AFFAIR ARRANGED FOR BIRTHDAY CELEBRATION

NO WRITER ATTRIBUTED

Charles Dickens, well-known English author, will be the guest of honor at a dinner at the Unity House, Boston, on February 7. A notable company of writers and public men will be guests at the dinner, on the occasion of Mr. Dickens' first visit to America.

The author of the Pickwick Papers has been dead a good many years. So, too, have all the guests at the now famous "Boz" dinner given to Dickens in Boston on February 7, 1842. But for a single night on the anniversary of Dickens' birth and of the dinner given for him in Boston nearly a century ago, they will all live again in the persons of prominent Bostonians and members of the Harvard faculty who will impersonate the guests at the original dinner and reproduce the entire scene.

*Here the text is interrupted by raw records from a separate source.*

DFT results

Calculations on Ga4Sn2TeS (I-4) with DFT (LDA) yield a G_H of 27.70 GPa, an aggregate Young's modulus Y (VRH) of 70.48 GPa, a maximum zone-centre vibrational frequency of the computational cell of 255.3 cm^-1, a Poisson's ratio (Voigt–Reuss–Hill average) of 0.272, a longitudinal sound speed in the polycrystalline material of 4.060 km s⁻¹ and an isotropic aggregate V_S of 2.271 km s⁻¹.
Calculations on orthorhombic ordered In0.6Ga0.4As (#44) with DFT (PBEsol) yield a G_H of 31.59 GPa, an aggregate Young's modulus Y (VRH) of 80.64 GPa, a maximum zone-centre vibrational frequency of the computational cell of 249.0 cm^-1, a Poisson's ratio (Voigt–Reuss–Hill average) of 0.276, an empirical-model Hv of 4.770 GPa and a longitudinal sound speed in the polycrystalline material of 4.307 km s⁻¹.
Calculations on Zr4AgCu (P4/mmm) with MACE-MPA-0 (machine-learned potential) yield a G_H of 38.23 GPa, an aggregate Young's modulus Y (VRH) of 102.2 GPa, an elastic constant C11 of 157.9 GPa, an elastic constant C12 of 63.23 GPa, an elastic constant C13 of 93.84 GPa and an elastic constant C33 of 120.8 GPa.
Calculations on monoclinic Bi2Sb2S2TeSe3 (#8) with SevenNet-0+D3(BJ) (machine-learned potential) yield a G_H of 12.09 GPa, an aggregate Young's modulus Y (VRH) of 32.66 GPa, a maximum zone-centre vibrational frequency of the computational cell of 221.4 cm^-1, a BiSbSTe2–BiSbSSe2 mixing energy (Cm endmembers as reference) of -6.650 meV/atom and a Poisson's ratio (Voigt–Reuss–Hill average) of 0.351.
Calculations on ScRhCd4 (F-43m) with DFT (PBEsol) yield a G_H of 47.11 GPa, an aggregate Young's modulus Y (VRH) of 122.5 GPa, an elastic constant C11 of 170.9 GPa, an elastic constant C12 of 67.83 GPa, an elastic constant C44 of 44.36 GPa and a maximum zone-centre vibrational frequency of the computational cell of 288.2 cm^-1.
With PET-OMat-S+D3(BJ) (machine-learned potential), we obtain for triclinic RbCdSbBr5Cl (#1) a G_H of 4.61 GPa, an aggregate Young's modulus Y (VRH) of 11.75 GPa, a maximum zone-centre vibrational frequency of the computational cell of 218.5 cm^-1, a RbCdSbCl6–RbCdSbBr6 mixing energy (P312 endmembers as reference) of -1.927 meV/atom, a Poisson's ratio (Voigt–Reuss–Hill average) of 0.275 and a longitudinal sound speed in the polycrystalline material of 1.935 km s⁻¹.
Calculations on Cs2TiBr5I (I4mm) with PET-MAD-S 1.6 (machine-learned potential) yield a G_H of 5.21 GPa, an aggregate Young's modulus Y (VRH) of 13.54 GPa, an elastic constant C11 of 19.89 GPa, an elastic constant C12 of 4.73 GPa, an elastic constant C13 of 9.43 GPa and an elastic constant C33 of 14.84 GPa.
With PET-MAD-S 1.6 (machine-learned potential), we obtain for trigonal BGa3P3Sb (#156) a G_H of 43.79 GPa, an aggregate Young's modulus Y (VRH) of 111.0 GPa, an elastic constant C11 of 128.3 GPa, an elastic constant C12 of 51.40 GPa, an elastic constant C13 of 41.58 GPa and an elastic constant C33 of 196.7 GPa.
With DFT (PBEsol), we obtain for SnGeS2 (Cm) a G_H of 29.86 GPa, an aggregate Young's modulus Y (VRH) of 74.53 GPa, a Poisson's ratio (Voigt–Reuss–Hill average) of 0.248, a longitudinal sound speed in the polycrystalline material of 4.247 km s⁻¹, an isotropic aggregate V_S of 2.458 km s⁻¹ and a Debye temperature from elastic wave velocities of 292.3 K.
Calculations on Na2Mg2SbP (P4/nmm) (2 + 2 superlattice) with PET-OMat-S (machine-learned potential) yield a G_H of 17.89 GPa, an aggregate Young's modulus Y (VRH) of 45.16 GPa, an elastic constant C11 of 68.61 GPa, an elastic constant C12 of 6.22 GPa, an elastic constant C13 of 19.27 GPa and an elastic constant C33 of 57.71 GPa.
Calculations on hexagonal intermetallic WTaRh6 (#187) with MACE-MPA-0 (machine-learned potential) yield a G_H of 136.8 GPa, an aggregate Young's modulus Y (VRH) of 357.6 GPa, an elastic constant C11 of 535.9 GPa, an elastic constant C12 of 204.7 GPa, an elastic constant C13 of 200.8 GPa and an elastic constant C33 of 500.8 GPa.
Calculations on trigonal lutetium hafnium niobium oxide LuHfNbO6 (#163) with SevenNet-0 (machine-learned potential) yield a G_H of 67.00 GPa, an aggregate Young's modulus Y (VRH) of 174.6 GPa, an elastic constant C11 of 276.9 GPa, an elastic constant C12 of 136.0 GPa, an elastic constant C13 of 104.9 GPa and an elastic constant C33 of 157.3 GPa.
Calculations on LiAlSn2O6 (R3) with rigid-ion Morse (force field) yield a G_H of 100.6 GPa, an aggregate Young's modulus Y (VRH) of 250.6 GPa, an elastic constant C11 of 313.1 GPa, an elastic constant C12 of 106.1 GPa, an elastic constant C13 of 89.81 GPa and an elastic constant C33 of 284.0 GPa.
With PET-OMat-S (machine-learned potential), we obtain for orthorhombic intermetallic Zr2NbNi2 (#71) a G_H of 25.12 GPa, an aggregate Young's modulus Y (VRH) of 70.95 GPa, a Poisson's ratio (Voigt–Reuss–Hill average) of 0.412, a longitudinal sound speed in the polycrystalline material of 4.742 km s⁻¹, an isotropic aggregate V_S of 1.833 km s⁻¹ and a Debye temperature from elastic wave velocities of 238.6 K.
With SevenNet-l3i5 (machine-learned potential), we obtain for orthorhombic In5As3SO2 (#25) a G_H of 14.63 GPa, an aggregate Young's modulus Y (VRH) of 38.54 GPa, a maximum zone-centre vibrational frequency of the computational cell of 420.7 cm^-1, a Poisson's ratio (Voigt–Reuss–Hill average) of 0.317, a longitudinal sound speed in the polycrystalline material of 3.385 km s⁻¹ and an isotropic aggregate V_S of 1.752 km s⁻¹.
Calculations on triclinic MnScAlS2Se2 (#1) with DFT (PBEsol) yield a G_H of 9.82 GPa, an aggregate Young's modulus Y (VRH) of 26.51 GPa, a maximum zone-centre vibrational frequency of the computational cell of 410.9 cm^-1, a largest atomic spin magnetic moment of 4.075 μB, a Poisson's ratio (Voigt–Reuss–Hill average) of 0.350 and a longitudinal sound speed in the polycrystalline material of 3.543 km s⁻¹.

Packard Takes Dickens' Part

F. C. Packard Jr. '20, instructor in public speaking at the University, will represent Dickens himself, who at the time was an alert, handsome young man of '29. Still on the threshold of his fame, he was already the idol of England and the envy of America. To do him honor, Boston's most distinguished citizens attended the dinner, as they will again next Saturday through their impersonators.

First there will be old Josiah Quincy Sr., 1790, president of Harvard College, represented by Harry H. Gay of the Footlight Club. Dr. Bigelow, the famous physician, will be represented by George W. Wilson of the Boston Museum stock company, while the dignified figure of Oliver Wendell Holmes, 1829, will live again in Leon H. Connell of Emerson College. Among the other guests will be:

Payne to be Quincy

Josiah Quincy Jr. 1827, president of the Senate, portrayed by Edward F. Payne, president of the Boston fellowship.

Richard Henry Dana, 1837, author by his son, Richard Henry Dana '74.

Washington Allston, 1800, painter, poet, and author, by Frank W. S. Hersey '99, of the department of English in the University.

Jonathan Chapman, 1825, mayor of Boston, by Herbert I. Jackson.

Thomas C. Grattan, British consul and author, by H. Grattan Donnelly, the playwright.

J. Thomas Stephenson, 1826, prominent Boston merchant, by Vernon A. Field, of the Dickens Fellowship and Pickwick Club.

On the honorary reception committee to "Mr. Dickens" are representatives of the well-known Boston families whom the real Dickens met on his first visit to Boston. The whole affair is being arranged as part of the celebration of Dickens' birthday by the Boston branch of the Dickens Fellowship.